**Task:** The listing below holds a line with "function Φ 4.2 eV" and a line with "volume 35 Å³/atom". Reproduce those two lines exactly, plus everything between them.
================================
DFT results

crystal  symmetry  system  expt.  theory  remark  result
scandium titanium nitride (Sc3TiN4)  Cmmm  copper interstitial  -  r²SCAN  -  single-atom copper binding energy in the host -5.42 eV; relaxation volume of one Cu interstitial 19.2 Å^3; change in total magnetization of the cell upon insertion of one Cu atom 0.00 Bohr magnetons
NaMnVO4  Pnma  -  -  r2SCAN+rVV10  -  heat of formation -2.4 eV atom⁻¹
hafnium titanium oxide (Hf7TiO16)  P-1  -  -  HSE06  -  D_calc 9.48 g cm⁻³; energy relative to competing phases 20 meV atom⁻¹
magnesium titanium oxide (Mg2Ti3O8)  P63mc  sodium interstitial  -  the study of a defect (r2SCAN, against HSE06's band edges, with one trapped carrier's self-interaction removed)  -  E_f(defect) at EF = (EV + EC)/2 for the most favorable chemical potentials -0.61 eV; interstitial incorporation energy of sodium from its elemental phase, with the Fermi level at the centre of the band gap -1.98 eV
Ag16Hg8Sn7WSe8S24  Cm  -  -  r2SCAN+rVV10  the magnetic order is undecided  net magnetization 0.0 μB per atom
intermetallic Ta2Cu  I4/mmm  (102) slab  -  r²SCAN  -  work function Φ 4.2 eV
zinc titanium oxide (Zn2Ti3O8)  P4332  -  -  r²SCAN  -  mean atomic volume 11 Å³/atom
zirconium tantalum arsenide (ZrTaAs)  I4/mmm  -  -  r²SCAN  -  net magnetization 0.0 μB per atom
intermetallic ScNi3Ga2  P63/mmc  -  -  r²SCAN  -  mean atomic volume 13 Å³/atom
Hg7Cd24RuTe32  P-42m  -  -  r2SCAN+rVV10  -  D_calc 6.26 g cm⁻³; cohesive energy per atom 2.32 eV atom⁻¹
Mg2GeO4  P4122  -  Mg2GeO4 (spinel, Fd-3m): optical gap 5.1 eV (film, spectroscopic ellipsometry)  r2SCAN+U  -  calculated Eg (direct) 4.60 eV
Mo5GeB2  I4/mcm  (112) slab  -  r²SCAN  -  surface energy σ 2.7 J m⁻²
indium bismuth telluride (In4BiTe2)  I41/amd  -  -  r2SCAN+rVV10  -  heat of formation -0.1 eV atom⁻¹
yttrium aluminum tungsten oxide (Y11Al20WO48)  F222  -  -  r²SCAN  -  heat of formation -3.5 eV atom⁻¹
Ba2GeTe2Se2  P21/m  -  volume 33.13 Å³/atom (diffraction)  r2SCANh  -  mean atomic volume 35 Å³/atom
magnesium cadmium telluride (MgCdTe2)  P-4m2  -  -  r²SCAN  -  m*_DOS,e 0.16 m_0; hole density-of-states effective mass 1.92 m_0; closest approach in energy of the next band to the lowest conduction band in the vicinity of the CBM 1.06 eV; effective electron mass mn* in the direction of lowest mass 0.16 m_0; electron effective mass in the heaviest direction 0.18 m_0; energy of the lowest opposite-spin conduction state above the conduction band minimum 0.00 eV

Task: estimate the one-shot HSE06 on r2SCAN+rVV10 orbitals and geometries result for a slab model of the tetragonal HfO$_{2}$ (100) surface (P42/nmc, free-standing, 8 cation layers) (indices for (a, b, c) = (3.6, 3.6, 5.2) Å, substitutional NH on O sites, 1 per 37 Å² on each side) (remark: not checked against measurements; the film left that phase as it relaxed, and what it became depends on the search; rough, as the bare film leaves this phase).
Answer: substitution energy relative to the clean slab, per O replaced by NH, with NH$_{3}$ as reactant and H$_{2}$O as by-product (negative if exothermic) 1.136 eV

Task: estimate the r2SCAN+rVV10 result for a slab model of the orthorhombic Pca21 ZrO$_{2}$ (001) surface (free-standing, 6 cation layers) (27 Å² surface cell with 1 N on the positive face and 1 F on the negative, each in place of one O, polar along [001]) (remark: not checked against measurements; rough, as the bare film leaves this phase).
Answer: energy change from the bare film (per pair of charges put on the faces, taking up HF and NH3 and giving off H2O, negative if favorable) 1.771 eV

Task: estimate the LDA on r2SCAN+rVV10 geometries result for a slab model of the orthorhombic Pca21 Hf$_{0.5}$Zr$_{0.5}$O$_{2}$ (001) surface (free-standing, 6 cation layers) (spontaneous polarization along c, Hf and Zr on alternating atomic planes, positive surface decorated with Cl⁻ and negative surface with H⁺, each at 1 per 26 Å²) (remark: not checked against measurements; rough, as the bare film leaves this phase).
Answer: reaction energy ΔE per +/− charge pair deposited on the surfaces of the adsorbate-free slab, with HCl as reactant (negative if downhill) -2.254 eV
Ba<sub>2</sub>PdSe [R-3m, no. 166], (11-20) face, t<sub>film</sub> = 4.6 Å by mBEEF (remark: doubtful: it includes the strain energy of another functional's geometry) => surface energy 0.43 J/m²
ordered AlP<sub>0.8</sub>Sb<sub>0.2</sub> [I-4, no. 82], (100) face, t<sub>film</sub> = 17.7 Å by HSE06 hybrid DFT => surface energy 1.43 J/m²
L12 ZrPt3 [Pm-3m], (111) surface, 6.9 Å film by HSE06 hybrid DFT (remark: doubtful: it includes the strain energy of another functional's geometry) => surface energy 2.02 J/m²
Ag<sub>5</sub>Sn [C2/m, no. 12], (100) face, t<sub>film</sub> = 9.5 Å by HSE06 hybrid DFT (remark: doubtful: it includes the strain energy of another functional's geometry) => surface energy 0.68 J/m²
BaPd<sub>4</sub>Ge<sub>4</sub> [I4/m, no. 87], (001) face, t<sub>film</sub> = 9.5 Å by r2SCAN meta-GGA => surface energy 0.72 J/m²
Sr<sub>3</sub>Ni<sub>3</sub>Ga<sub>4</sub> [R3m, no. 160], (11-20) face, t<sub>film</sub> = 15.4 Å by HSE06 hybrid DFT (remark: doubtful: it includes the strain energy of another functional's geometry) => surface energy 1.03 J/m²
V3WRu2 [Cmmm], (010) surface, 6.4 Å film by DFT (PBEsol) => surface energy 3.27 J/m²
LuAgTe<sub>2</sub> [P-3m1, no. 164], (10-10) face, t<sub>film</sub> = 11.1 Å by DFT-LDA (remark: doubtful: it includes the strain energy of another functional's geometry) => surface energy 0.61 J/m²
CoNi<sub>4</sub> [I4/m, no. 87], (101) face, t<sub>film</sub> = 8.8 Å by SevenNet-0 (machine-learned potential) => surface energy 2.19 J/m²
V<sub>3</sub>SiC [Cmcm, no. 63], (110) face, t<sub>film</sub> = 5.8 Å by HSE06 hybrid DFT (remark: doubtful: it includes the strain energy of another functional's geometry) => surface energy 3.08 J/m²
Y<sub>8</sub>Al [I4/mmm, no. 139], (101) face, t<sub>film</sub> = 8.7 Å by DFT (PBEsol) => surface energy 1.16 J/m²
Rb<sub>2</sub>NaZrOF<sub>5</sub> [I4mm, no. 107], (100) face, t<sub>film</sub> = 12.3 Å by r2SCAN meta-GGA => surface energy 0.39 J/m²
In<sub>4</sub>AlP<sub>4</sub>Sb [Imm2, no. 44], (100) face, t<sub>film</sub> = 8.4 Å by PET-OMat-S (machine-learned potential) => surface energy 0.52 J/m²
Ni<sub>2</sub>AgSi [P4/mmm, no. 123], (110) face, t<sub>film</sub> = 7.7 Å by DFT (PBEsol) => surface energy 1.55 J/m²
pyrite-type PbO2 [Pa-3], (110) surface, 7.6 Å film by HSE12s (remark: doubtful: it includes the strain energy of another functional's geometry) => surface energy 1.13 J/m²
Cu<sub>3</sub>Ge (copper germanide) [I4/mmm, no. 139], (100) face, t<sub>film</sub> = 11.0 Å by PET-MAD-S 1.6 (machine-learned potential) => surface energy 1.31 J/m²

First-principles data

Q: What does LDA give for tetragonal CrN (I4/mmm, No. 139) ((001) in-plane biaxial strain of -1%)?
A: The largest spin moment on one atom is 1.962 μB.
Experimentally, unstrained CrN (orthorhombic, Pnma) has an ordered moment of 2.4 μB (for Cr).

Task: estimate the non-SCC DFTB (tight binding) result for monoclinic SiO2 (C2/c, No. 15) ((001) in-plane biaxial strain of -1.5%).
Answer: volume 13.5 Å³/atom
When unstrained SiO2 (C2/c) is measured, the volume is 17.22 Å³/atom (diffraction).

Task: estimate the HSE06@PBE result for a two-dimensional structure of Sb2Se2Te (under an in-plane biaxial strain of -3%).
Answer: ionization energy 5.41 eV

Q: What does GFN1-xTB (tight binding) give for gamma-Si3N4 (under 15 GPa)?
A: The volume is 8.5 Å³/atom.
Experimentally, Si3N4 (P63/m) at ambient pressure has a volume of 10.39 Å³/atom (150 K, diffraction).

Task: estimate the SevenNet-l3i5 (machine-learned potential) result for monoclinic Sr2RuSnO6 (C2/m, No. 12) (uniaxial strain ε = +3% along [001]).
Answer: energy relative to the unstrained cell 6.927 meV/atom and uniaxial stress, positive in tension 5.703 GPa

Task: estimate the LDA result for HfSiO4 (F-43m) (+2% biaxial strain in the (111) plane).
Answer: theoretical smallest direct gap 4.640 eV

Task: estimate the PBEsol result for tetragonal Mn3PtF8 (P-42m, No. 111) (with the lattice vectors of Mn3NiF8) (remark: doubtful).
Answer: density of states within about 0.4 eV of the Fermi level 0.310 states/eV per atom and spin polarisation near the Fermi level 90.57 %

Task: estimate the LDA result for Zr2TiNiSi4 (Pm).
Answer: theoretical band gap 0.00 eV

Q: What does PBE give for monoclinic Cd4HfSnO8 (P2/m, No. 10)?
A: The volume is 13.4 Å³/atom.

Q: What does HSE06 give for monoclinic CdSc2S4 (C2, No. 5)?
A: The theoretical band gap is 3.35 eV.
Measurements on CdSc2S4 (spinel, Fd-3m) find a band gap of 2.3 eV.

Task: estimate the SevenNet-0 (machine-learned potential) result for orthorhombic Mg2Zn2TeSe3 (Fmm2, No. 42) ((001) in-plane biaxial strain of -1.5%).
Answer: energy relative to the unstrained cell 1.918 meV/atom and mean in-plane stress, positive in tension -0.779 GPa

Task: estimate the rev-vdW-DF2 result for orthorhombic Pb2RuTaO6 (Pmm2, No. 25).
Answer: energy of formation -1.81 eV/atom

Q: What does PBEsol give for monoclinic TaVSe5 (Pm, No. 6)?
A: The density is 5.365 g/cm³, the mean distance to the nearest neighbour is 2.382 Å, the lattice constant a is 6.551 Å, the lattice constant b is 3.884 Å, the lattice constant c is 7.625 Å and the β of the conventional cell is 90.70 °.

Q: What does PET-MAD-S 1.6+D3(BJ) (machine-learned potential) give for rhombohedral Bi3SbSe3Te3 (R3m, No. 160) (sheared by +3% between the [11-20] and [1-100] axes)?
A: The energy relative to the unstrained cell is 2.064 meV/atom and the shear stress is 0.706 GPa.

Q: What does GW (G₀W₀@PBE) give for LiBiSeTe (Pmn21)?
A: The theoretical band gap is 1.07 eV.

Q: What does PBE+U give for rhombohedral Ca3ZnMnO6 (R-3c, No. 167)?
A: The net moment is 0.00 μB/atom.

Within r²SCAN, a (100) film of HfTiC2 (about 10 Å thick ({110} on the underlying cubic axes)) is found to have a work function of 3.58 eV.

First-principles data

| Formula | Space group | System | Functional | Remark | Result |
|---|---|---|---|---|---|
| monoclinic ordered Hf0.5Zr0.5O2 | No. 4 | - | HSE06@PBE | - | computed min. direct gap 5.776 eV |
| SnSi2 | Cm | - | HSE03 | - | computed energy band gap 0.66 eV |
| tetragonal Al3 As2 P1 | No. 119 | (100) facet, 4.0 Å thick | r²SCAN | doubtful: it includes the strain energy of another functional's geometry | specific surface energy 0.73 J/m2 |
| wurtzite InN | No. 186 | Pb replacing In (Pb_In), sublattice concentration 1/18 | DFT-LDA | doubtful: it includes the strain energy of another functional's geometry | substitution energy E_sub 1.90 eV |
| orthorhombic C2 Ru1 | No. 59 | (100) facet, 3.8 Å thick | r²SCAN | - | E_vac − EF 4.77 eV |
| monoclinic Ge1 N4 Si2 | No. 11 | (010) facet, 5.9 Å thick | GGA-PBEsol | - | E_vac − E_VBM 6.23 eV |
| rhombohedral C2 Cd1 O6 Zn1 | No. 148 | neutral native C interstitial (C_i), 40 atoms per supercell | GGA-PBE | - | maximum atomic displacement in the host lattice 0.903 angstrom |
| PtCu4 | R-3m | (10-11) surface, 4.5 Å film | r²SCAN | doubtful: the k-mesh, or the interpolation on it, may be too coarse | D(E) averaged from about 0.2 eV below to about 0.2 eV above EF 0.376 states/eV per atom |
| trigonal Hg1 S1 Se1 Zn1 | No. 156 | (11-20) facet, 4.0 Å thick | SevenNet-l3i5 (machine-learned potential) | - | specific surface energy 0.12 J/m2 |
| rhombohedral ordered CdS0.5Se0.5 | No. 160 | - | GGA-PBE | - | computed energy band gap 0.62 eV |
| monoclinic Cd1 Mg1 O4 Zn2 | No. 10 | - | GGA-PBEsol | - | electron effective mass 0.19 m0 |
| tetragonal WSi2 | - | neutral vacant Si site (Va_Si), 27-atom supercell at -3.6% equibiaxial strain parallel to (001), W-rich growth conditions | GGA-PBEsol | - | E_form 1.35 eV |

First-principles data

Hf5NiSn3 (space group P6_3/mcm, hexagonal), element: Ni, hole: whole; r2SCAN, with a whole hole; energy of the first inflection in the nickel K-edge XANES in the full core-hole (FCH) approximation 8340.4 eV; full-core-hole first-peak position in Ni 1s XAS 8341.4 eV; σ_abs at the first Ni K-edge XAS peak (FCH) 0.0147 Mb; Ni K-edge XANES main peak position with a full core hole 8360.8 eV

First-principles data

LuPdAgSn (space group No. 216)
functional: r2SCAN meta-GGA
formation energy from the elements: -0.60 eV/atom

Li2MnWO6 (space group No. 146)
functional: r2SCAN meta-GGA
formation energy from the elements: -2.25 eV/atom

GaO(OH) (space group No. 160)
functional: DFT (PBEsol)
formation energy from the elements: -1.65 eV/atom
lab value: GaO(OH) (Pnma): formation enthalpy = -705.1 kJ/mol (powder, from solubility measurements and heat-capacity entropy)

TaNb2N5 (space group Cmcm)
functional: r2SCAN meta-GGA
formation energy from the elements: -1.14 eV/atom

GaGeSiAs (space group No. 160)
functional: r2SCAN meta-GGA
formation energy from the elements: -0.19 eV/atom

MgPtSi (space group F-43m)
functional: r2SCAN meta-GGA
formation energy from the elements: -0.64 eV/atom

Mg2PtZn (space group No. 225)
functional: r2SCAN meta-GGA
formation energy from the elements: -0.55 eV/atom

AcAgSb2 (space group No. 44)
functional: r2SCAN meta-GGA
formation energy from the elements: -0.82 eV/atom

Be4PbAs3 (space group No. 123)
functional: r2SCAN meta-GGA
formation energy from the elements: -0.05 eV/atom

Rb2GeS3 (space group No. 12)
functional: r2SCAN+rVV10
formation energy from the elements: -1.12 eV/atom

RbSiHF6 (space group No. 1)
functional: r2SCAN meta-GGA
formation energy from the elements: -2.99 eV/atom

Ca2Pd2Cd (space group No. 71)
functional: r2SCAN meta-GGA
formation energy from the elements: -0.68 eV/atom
================================
**Answer to this exercise:**
intermetallic Ta2Cu  I4/mmm  (102) slab  -  r²SCAN  -  work function Φ 4.2 eV
zinc titanium oxide (Zn2Ti3O8)  P4332  -  -  r²SCAN  -  mean atomic volume 11 Å³/atom
zirconium tantalum arsenide (ZrTaAs)  I4/mmm  -  -  r²SCAN  -  net magnetization 0.0 μB per atom
intermetallic ScNi3Ga2  P63/mmc  -  -  r²SCAN  -  mean atomic volume 13 Å³/atom
Hg7Cd24RuTe32  P-42m  -  -  r2SCAN+rVV10  -  D_calc 6.26 g cm⁻³; cohesive energy per atom 2.32 eV atom⁻¹
Mg2GeO4  P4122  -  Mg2GeO4 (spinel, Fd-3m): optical gap 5.1 eV (film, spectroscopic ellipsometry)  r2SCAN+U  -  calculated Eg (direct) 4.60 eV
Mo5GeB2  I4/mcm  (112) slab  -  r²SCAN  -  surface energy σ 2.7 J m⁻²
indium bismuth telluride (In4BiTe2)  I41/amd  -  -  r2SCAN+rVV10  -  heat of formation -0.1 eV atom⁻¹
yttrium aluminum tungsten oxide (Y11Al20WO48)  F222  -  -  r²SCAN  -  heat of formation -3.5 eV atom⁻¹
Ba2GeTe2Se2  P21/m  -  volume 33.13 Å³/atom (diffraction)  r2SCANh  -  mean atomic volume 35 Å³/atom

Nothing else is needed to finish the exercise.